Central Queensland no-till farmers, Darren and Tanya Jensen, hosted one of the cultivation trials in 2012, 2013 and 2014, and were able to see the results as they related directly to their soils and environment.
The Jensens wanted to know if cultivation would be an option to drive down numbers of hard-to-kill weeds such as fleabane and feathertop Rhodes grass that had become a constraint to production in some paddocks within their 20-year no-till farming system.
They were surprised to find out that even the most aggressive tillage operations did not do much damage to the Vertosol soil on their property. This meant they could include strategic tillage as a tool to help manage the growing weed problem on ‘Grandview’ and their leased blocks.

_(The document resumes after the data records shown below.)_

{"formula": "(101) CeCu2Ge2 surface", "sg": "I4/mmm", "case": "Cu-terminated, with Ge beneath and, on the other side, Ce-terminated, with Cu beneath", "xc": "DFT (r2SCAN)", "mean surface energy [J/m²]": 1.48, "mean tensile surface stress averaged over directions [N/m]": 0.7}
{"formula": "SrBi2Nb2O9", "sg": "Cmc2_1", "case": "Sn substitutional on Bi (SnBi)", "xc": "hybrid DFT (HSE06)", "transition level above valence band (+1/-1) [eV]": 2.46, "transition level below conduction band (+1/-1) [eV]": 1.17}
{"formula": "Sr3O(CO4)", "sg": "I4/mcm", "xc": "r2SCAN with HSE06 band edges", "p type limit above valence band [eV]": 1.11, "n type limit below conduction band [eV]": 3.09}
{"formula": "Ca2SiSe4", "sg": "Pnma", "case": "Se antisite on the Si site (SeSi)", "xc": "r2SCAN+rVV10 with HSE06 band edges", "remark": "further charges may be stable", "emission width at 300 K (hole capture at charge -1) [eV]": 0.52}
{"formula": "YAl3N4", "sg": "Cm", "case": "N antisite on the Al site (NAl), 2a site at (0.75, 0, 0.41)", "xc": "r2SCAN with HSE06 band edges", "remark": "further charges may be stable", "transition level above valence band (+1/0) [eV]": 1.19, "transition level below conduction band (+1/0) [eV]": 2.52, "transition level above valence band (0/-1) [eV]": 2.46, "transition level below conduction band (0/-1) [eV]": 1.25, "transition level above valence band (-1/-2) [eV]": 2.55, "transition level below conduction band (-1/-2) [eV]": 1.16}
{"formula": "Hg0.114Zn0.886Te", "sg": "F-43m", "case": "random alloy", "xc": "r2SCAN+rVV10", "volume [Å³ per atom]": 28.8}
{"formula": "monoclinic ZrO2", "sg": "P21/c", "case": "Sr on Zr's site next to interstitial H", "xc": "hybrid DFT (HSE06)", "net spin moment (charge -1) [μB]": 0, "net spin moment (charge -3) [μB]": 0}
{"formula": "orthorhombic YF3", "sg": "Pnma", "case": "Y self-interstitial (Y_i)", "xc": "r2SCAN with HSE06 band edges", "unpaired electrons (charge +3)": 0.00, "unpaired electrons (charge +2)": 1, "unpaired electrons (charge +1)": 0.00, "unpaired electrons (charge 0)": 1, "unpaired electrons (charge -1)": 0.00, "unpaired electrons (charge -2)": 1}
{"formula": "(101) MgHf2Zn3 surface", "sg": "P4/mmm", "case": "MgZn-terminated, with HfZn beneath", "xc": "DFT (r2SCAN)", "work function [eV]": 3.96}
{"formula": "Nb3SBr7", "sg": "P3m1", "case": "H interstitial (H_i)", "xc": "r2SCAN+rVV10 with HSE06 band edges", "zero phonon line (electron capture at charge +1) [eV]": 0.94, "relaxation energy (electron capture at charge +1) [eV]": 0.40, "emission peak if radiative (electron capture at charge +1) [eV]": 0.54, "emission width at 300 K (electron capture at charge +1) [eV]": 0.35}
{"formula": "In2TiO3", "sg": "Pnma", "case": "(100) surface, ending in O over O and In, from the bulk band edges", "xc": "hybrid DFT (HSE06)", "ionization energy [eV]": 5.05}
{"formula": "cubic Sc2O3", "sg": "Ia-3", "case": "interstitial Mg", "xc": "r2SCAN with HSE06 band edges", "remark": "further charges may be stable", "emission width at 300 K (hole capture at charge +1) [eV]": 0.65}
{"formula": "(110) GaO surface", "sg": "Imm2", "case": "O-terminated, with Ga beneath, from the bulk band edges", "xc": "DFT (r2SCAN)", "electron affinity [eV]": 3.66}
{"formula": "orthorhombic Ca3AsN", "case": "neutral N vacancy (VN), under nitrogen-rich conditions", "xc": "DFT (r2SCAN)", "formation energy [eV]": 3.71}
{"formula": "(110) CaFe4Al8 surface", "sg": "I4/mmm", "case": "terminated by a half layer of CaFe2, with 2 Al beneath", "xc": "DFT (r2SCAN)", "surface energy [J/m²]": 1.84}
{"formula": "(010) TaS4 surface", "sg": "C2/c", "case": "S-terminated, with 2 S beneath", "xc": "r2SCAN+rVV10", "surface energy [J/m²]": 0.16}
{"formula": "(10-11) eta-MgZn2 surface", "sg": "P6_3/mmc", "case": "terminated by a half layer of Zn, with 2 Zn beneath", "xc": "DFT (r2SCAN)", "work function [eV]": 4.16}
{"formula": "BaHfF6", "sg": "Cmme", "case": "S substitutional on F (SF), Wyckoff site 8m, x = 0, y = 0.07, z = 0.16", "xc": "r2SCAN with HSE06 band edges", "remark": "further charges may be stable", "emission width at 300 K (electron capture at charge 0) [eV]": 0.75}
{"formula": "AgBS2", "sg": "I-42d", "case": "(102) surface, ending in S over Ag2B2S2", "xc": "DFT (r2SCAN)", "outer atoms move out from slab middle (S) [Å]": 0.26}
{"formula": "c-In2O3", "case": "C–Mg complex (CO–MgIn)", "xc": "hybrid DFT (HSE06)", "remark": "C_O–Mg_In(+5) may not be converged; C_O–Mg_In(+3) has rearranged away from the named sites", "transition level above valence band (+5/+3) [eV]": 1.92, "transition level below conduction band (+5/+3) [eV]": 0.68}
{"formula": "GaSb-I", "case": "Si substitutional on Ga (SiGa)", "xc": "r2SCAN+rVV10 with HSE06 band edges", "remark": "further charges may be stable", "transition level above valence band (+1/0) [eV]": 0.87, "transition level below conduction band (+1/0) [eV]": 0.00}
{"formula": "(100) Y2SiO5 surface", "sg": "P2_1/c", "case": "O-terminated, with YO beneath", "xc": "DFT (r2SCAN)", "filled surface states above valence top [eV]": 0.37, "empty surface states below conduction bottom [eV]": 0.34, "tensile surface stress averaged over directions [N/m]": 1.3}
{"formula": "(11-20) SbB2O4F surface", "sg": "P3_2", "case": "terminated by F (out of OF), with B (out of SbB2), O, Sb, a half layer of O and O beneath, from the bulk band edges", "xc": "DFT (r2SCAN)", "electron affinity [eV]": 2.63}
{"formula": "Co2MnSn", "sg": "Fm-3m", "experimental value": "Co2MnSn (Fm-3m): saturation magnetisation 0.993 T (298 K, effective magnetisation, includes small anisotropy contribution; 100 nm film, ferromagnetic resonance)", "xc": "DFT (r2SCAN)", "magnetisation [T]": 1.15, "spin polarisation at Fermi level [%]": 29}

Simulation summary

Within GFN1-xTB (tight binding), cubic SnSi7 (P-43m, cubic) is found to have a bulk modulus of 85 GPa.
Within r²SCAN, hexagonal SiGe (P63/mmc, hexagonal) (remark: doubtful) is found to have a bulk modulus of 83 GPa.
orthorhombic ZnMgO2 (Pmn21, orthorhombic) was studied in PBE, where its bulk modulus equals 113 GPa.
tetragonal InLuN2 (P4/mmm, tetragonal) was studied in PET-OMAD-S (machine-learned potential), where its bulk modulus equals 133 GPa.
Within PET-OMat-S (machine-learned potential), hexagonal Sn2AgAu (P-6m2, hexagonal) is found to have a bulk modulus of 62 GPa.
In2BP3 (P3m1) was studied in MACE-MPA-0 (machine-learned potential), where its bulk modulus equals 71 GPa.
orthorhombic NbWO4 (Pmmm, orthorhombic) was studied in CHGNet 0.3.0 (machine-learned potential) (remark: doubtful: it relaxed to a cell whose proportions differ from the given one's by over 8%), where its bulk modulus equals 169 GPa.
cubic RuV6Ge (Pm-3, cubic) was studied in MACE-MPA-0 (machine-learned potential), where its bulk modulus equals 194 GPa.
Within Stillinger-Weber (force field), tetragonal Hg3S2Te (I-4m2, tetragonal) (in the unit cell of Cd3S2Te) is found to have a bulk modulus of 56 GPa.
Within MEAM (force field), hexagonal Co9Fe (P-6m2, hexagonal) is found to have a bulk modulus of 198 GPa.
monoclinic Bi6Nb5Ta (Cm, monoclinic) was studied in PET-MAD-S 1.6 (machine-learned potential), where its bulk modulus equals 123 GPa.
Within EAM (force field), CoPt2Ni (Cmmm) (remark: not the ground state) is found to have a bulk modulus of 224 GPa.
monoclinic AlMn2Sb (P21, monoclinic) was studied in PET-OMat-S (machine-learned potential), where its bulk modulus equals 109 GPa.
Within PET-OMat-S (machine-learned potential), trigonal Mg3Se2Te (P-3m1, trigonal) is found to have a bulk modulus of 55 GPa.
Within SevenNet-l3i5 (machine-learned potential), monoclinic ZrHfS4 (P21/m, monoclinic) is found to have a bulk modulus of 72 GPa.
pyrite-type CdSe2 (Pa-3, cubic) was studied in LDA, where its bulk modulus equals 64 GPa.
Within r²SCAN, L12 Sn3La is found to have a bulk modulus of 59 GPa. Measurements on it find a bulk modulus of 51.5 GPa (295 K, from elastic constants of the neutron phonon dispersion).
trigonal Bi3Al2In (P3m1, trigonal) was studied in PET-MAD-S 1.6 (machine-learned potential), where its bulk modulus equals 42 GPa.
Within r²SCAN, InSb-I is found to have a bulk modulus of 43 GPa. Experiment gives it a bulk modulus of 46 GPa (zincblende).
spinel CdCr2Se4 (Fd-3m) was studied in PBEsol, where its bulk modulus equals 76 GPa. As measured, it has a bulk modulus of 81 GPa (powder, 300 K, synchrotron XRD in helium).
CdFe4P4S (I4/mmm) was studied in MACE-MPA-0 (machine-learned potential), where its bulk modulus equals 48 GPa.
Within r²SCAN, L12 CdPt3 is found to have a bulk modulus of 212 GPa.
Within SevenNet-l3i5 (machine-learned potential), orthorhombic MoWN2 (Pmma, orthorhombic) is found to have a bulk modulus of 348 GPa.
Within EAM (force field), rhombohedral Ni4Ta3 (R-3, rhombohedral) is found to have a bulk modulus of 197 GPa.
trigonal PbIn6Au2 (P-3m1, trigonal) was studied in SevenNet-0 (machine-learned potential), where its bulk modulus equals 40 GPa.
cubic Ga4ZnCdO8 (F-43m, cubic) was studied in MACE-MPA-0 (machine-learned potential), where its bulk modulus equals 158 GPa.
tetragonal WHfC2 (P4/mmm, tetragonal) was studied in PBE, where its bulk modulus equals 297 GPa.
TaTe4 (P4/mcc) was studied in PET-OMAD-S (machine-learned potential), where its bulk modulus equals 34 GPa.
Within PBE, TaCu (P4/mmm) is found to have a bulk modulus of 176 GPa.
hexagonal VN (P63mc, hexagonal) was studied in PBEsol, where its bulk modulus equals 249 GPa. When VN (Fm-3m) is measured, the bulk modulus is 268 GPa (single crystal, film, Voigt-Reuss-Hill average of measured single-crystal elastic constants).
Within PBEsol, cubic PbTiO3 (Pm-3m) is found to have a bulk modulus of 190 GPa. Measurements on PbTiO3 (P4mm) find a bulk modulus of 81.56 GPa.
Within SevenNet-0 (machine-learned potential), Y2AlN3 (P63mc) is found to have a bulk modulus of 126 GPa.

In 2015 Darren cultivated 1400 ha of their 1750 ha property with two passes of a chisel plow and then followed up in 2016 with one pass of a disc chain.
Using these relatively light cultivation options the Jensens were able to leave out three fallow herbicide applications from their spraying program, saving $84 thousand in chemicals. The following year Darren used the disc chain again across about 40 percent of the farm, again targeting fleabane and feathertop Rhodes grass.
This concerted effort has restored about 85 ha of land that had become too weedy for cropping and lifted profits. Having used cultivation to drive down weed numbers in a fairly intensive way Darren expects that they will cultivate much smaller areas each year in the future.
Cultivation is best suited to weed species with seed that does not remain viable when buried, as subsequent cultivation may cause a re-infestation of some weeds such as wild turnip (Rapistrum rugosum).
In terms of managing herbicide-resistant weeds, or weeds that are inherently hard to kill with herbicide, the infrequent use of cultivation can be considered as a viable option in Australia’s northern farming systems. The main consideration is to conduct the tillage operation for maximum benefit without sacrificing a planting opportunity and at a moisture content that preserves soil structure.
Like herbicides, cultivation should not be seen as the only or best way to control weeds in a no-till farming system. The greatest lesson learned from the over-reliance on herbicides has been that farming systems must use a diverse array of tactics to manage weeds. Sustainable farming relies on maintaining low weed numbers through the prevention of seed set and the removal of individual weeds that evade each control measure.
These findings are described in the article entitled Strategic tillage in conservation agricultural systems of north-eastern Australia: why, where, when and how? published in the journal Environmental Science and Pollution Research International. This work was led by Yash Dang from The University of Queensland.